But that is not the only development that has challenged the incontrovertibility of the result. It is hard to criticize soccer’s embrace of data. Its benefits, without question, outweigh its drawbacks: It has served to make both fans and those who work in the game smarter, more self-aware and, possibly most significant, more open.

Soccer was, for a long time, deeply resistant to outsiders. Data has helped to break down that self-imposed and self-limiting barrier: Players, clubs and leagues now employ countless people who have come to the game from academia, from science, from all manner of nontraditional, nonsporting backgrounds.

At the same time, though, it has — unintentionally and, it has to be stressed, without a hint of malice — helped to foster the idea that the score line is not the only authentic way of gauging a game’s outcome.

Soccer is now so awash in data that it is possible to cherry-pick it to prove almost anything: that the player who seemed to be little more than a passenger was, in fact, crucial to proceedings; that the team that was heavily beaten had, despite appearances, played extremely well; and, through expected goals, the metric that has seeped the furthest into the mainstream, that the final score did not, in many ways, reflect the truth of the game.

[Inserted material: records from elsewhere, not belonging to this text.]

Properties predicted by machine learning for real and hypothetical materials (not first-principles results):

## ErAu₂–H-terminated diamond(111) interface
ML-r2SCAN meta-GGA results
interfacial energy σ: -0.1 J/m²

| compound | theory | remark | ideal work of separation [J/m²] |
|---|---|---|---|
| CuPd(110) on Li2O(111) (antifluorite structure) | ML-r2SCAN+rVV10 | this method failed a lab check | 0.82 |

There is nothing wrong with this, of course. It is not doing any particular harm, not even when it is deployed by those sections of both the legacy media and its somewhat more raucous offspring, social media, solely in the interests of confecting controversy. Quite the opposite, in fact: Despite the miasma of hot takes and clickbait that fans must now wade through, they are, without question, better informed about the sport they love than at any point in the past.